Participatory Workshop: Prompting Depression, Together
To address stereotypical visual imagery associated with depression, a participatory workshop was organized. While the invitation was extended to all Spektrum der Wissenschaft subscribers, the workshop was attended by 11 women, mostly over 40 with academic backgrounds. Participants were invited to generate their own Midjourney prompts and discuss the visual language surrounding depression. The workshop revealed a broader spectrum of associations: several participants created bright, open, or emotionally ambivalent scenes (see e.g. Figures 30, 34, and 35), challenging the project’s initial low-key aesthetic. These co-created images emphasized that depression has many faces, some visible and others more subtle.

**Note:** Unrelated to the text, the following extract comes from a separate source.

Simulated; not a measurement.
{"formula": "Sr11InSb9", "space_group": "Iba2", "property": "refractive index and optical absorption", "method": {"name": "r²SCAN+rVV10 by independent particles, moved to HSE06's gap, without excitons, local fields, phonons or spin–orbit coupling", "program": "dft", "known_error": "In our tests on 54 crystals with direct gaps over 1.2 eV, it missed the refractive index measured below the gap by 3% on average, while Abbe numbers were about a quarter too high, and absorption near the edge was often only half the measured."}, "notes": ["Local fields, which are strong in a molecule or a molecular ion, would lower the index most along its bonds, and can halve the birefringence. If p, d or f levels of Sb form a band edge, spin–orbit coupling mixes them, which can brighten a weak or forbidden transition, though not one that parity forbids, and can shrink the spread between polarisations.", "The onsets share the error of HSE06's gap. In our tests on 150 semiconductors to which it gave 1 to 4 eV, HSE06 missed the measured gap by 0.3 eV on average, and was up to about 1 eV too narrow in ionic ones.", "Coordinates of k are in the reciprocal axes of the conventional cell.", "The remaining notes are on the crystal's structure and ground state.", "Without spin–orbit coupling, a narrow gap in r²SCAN+rVV10 of a compound of Sb, Te, Hg or Tl can be too wide as well as too narrow."], "caution": "Some of these results are doubtful; see the notes after them.", "structure": {"cell": {"a": 12.423, "b": 13.13, "c": 17.573}, "sites": [["Sr", "4a", 0, 0, 0], ["Sr", "8c", 0.0734, 0.2777, 0.0219], ["Sr", "8c", 0.0902, 0.2727, 0.3381], ["Sr", "8c", 0.1589, 0.1739, 0.6797], ["Sr", "8c", 0.1835, 0.4464, 0.5514], ["Sr", "8c", 0.1855, 0.442, 0.8098], ["In", "4a", 0, 0, 0.2862], ["Sb", "4b", 0, 0.5, 0.4286], ["Sb", "8c", 0.0339, 0.396, 0.1828], ["Sb", "8c", 0.1291, 0.1164, 0.1767], ["Sb", "8c", 0.1464, 0.1385, 0.8684], ["Sb", "8c", 0.1766, 0.1782, 0.4974]], "relaxed_in": "r²SCAN+rVV10", "starting_structure": "a measured one from the Crystallography Open Database"}, "values": {"refractive_index_at_long_wavelengths": 3.27, "electronic_permittivity": 10.7, "refractive_index_at_589_nm": 4.27, "refractive_index_at_589_nm_by_polarisation": {"along a": 4.06, "along b": 4.69, "along c": 4.03}, "birefringence_at_long_wavelengths": 0.161, "birefringence_at_589_nm": 0.663, "abbe_number": null, "onset_of_direct_absorption_at_1_per_μm_eV": 1.56, "onset_above_band_gap_eV": 0.16, "onset_of_direct_absorption_at_10_per_μm_eV": 1.75, "direct_absorption_at_589_nm_per_μm": 23, "efficiency_of_an_ideal_solar_cell_0.5_μm_thick_by_direct_absorption_percent": 27.4}, "ground_state": {"method": "r²SCAN+rVV10", "program": "dft", "energy_above_hull_meV_per_atom": 0, "magnetic_order": "none"}, "notes_on_the_results": {"notes": ["Every transition is moved up by 0.20 eV, which makes the least direct gap 1.48 eV, as in HSE06. The band gap in HSE06 is 1.40 eV, and without phonons nothing is absorbed between the two.", "The transition across r²SCAN+rVV10's least direct gap, at the zone-boundary point k = (0.5, 0.5, 0), is weak: its Kane energy 2|p|²/m is 0.03 eV, as a mean over polarisations (0.09 along a, 0.01 along b and 0.00 along c). The first transition at that point whose mean Kane energy is 1 eV or more lies 0.59 eV higher.", "Some polarisation reaches 1 per μm at 1.54 eV, and at 1.64 eV all of them do, a spread of 0.10 eV. By axis, it is first reached at 1.54 eV along a, 1.64 eV along b and 1.54 eV along c.", "Up to 8 eV, the mean ε₂, smoothed, has a peak of 15 at 2.5 eV.", "Light of 589 nm lies above the direct gap, so the index there is the real part of a complex one, which we haven't tested and which can change fast with the wavelength. The mean index doesn't rise from 656 nm to 486, where it is 4.28 and 3.79, so it has no Abbe number.", "Sunlight (AM1.5G) offers 32.9 mA/cm² above the band gap of 1.40 eV, of which a film 500 nm thick on a mirror, with no reflection at its front, absorbs 27.1 by direct transitions. With only the radiative loss of a perfect absorber with that gap, a film's efficiency would be 27.4%.", "Spin–orbit coupling, which is left out, narrows the least direct gap by 0.11 eV, and may move the onsets by as much."]}, "run_times": {"this_property": ["HSE06 single point with band energies (42 atoms, 4 k-points, bands at 3 k-points): 1.9 min on 32 vCPUs (AMD EPYC).", "r²SCAN+rVV10 single point with independent-particle optics, 2 runs (42 atoms, 16 k-points): 1.9 min (1 k-point for the optics, 179 empty bands) and 32 min (354 empty bands) on 16 vCPUs (AMD EPYC).", "Together these used 10 vCPU-hours."]}}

Participants voiced concern that consistent use of dark imagery may reinforce narrow, stereotypical conceptions of mental health. At the same time, discussions emerged about the risk of downplaying the condition: images perceived as overly light-hearted or serene – such as the cheerful breakfast scene seen in Figure 30 – were considered potentially misleading or dismissive of the severity of depression.
In response, the designer refined the visual concept through iteration, experimenting with new stylistic directions. The resulting postcard series (see Figures 36–38), displayed at a follow-up event, allowed for informal feedback: the watercolor-style version was most frequently taken by visitors, indicating broader resonance and an openness to more diverse visual interpretations.
Conclusion – Care as Visual Method
This project set out to explore how generative AI might help audiences see “the people behind the data” – but along the way, it revealed how easily technical convenience can reinforce normative visualities. What began as an attempt to humanize statistical prevalence data evolved into a deeper investigation of what it means to design with care in the stigmatized and socially sensitive context of depression.
Throughout the process, it became clear that neither generative models nor their outputs are neutral. From prompt design to aesthetic framing, every decision shapes how mental health is represented – or neglected. Our workshop findings highlighted both the limits of our initial visual language and the potential for more diverse and resonant interpretations. In this sense, care is not a static value but a method: iterative, dialogic, and open to critique.
As science communicators and designers working with AI, we must be vigilant not only about the images we generate but also the assumptions we carry. Navigating the line between care and bias means acknowledging that representation always involves a choice – and that thoughtful, participatory design can challenge default modes of seeing.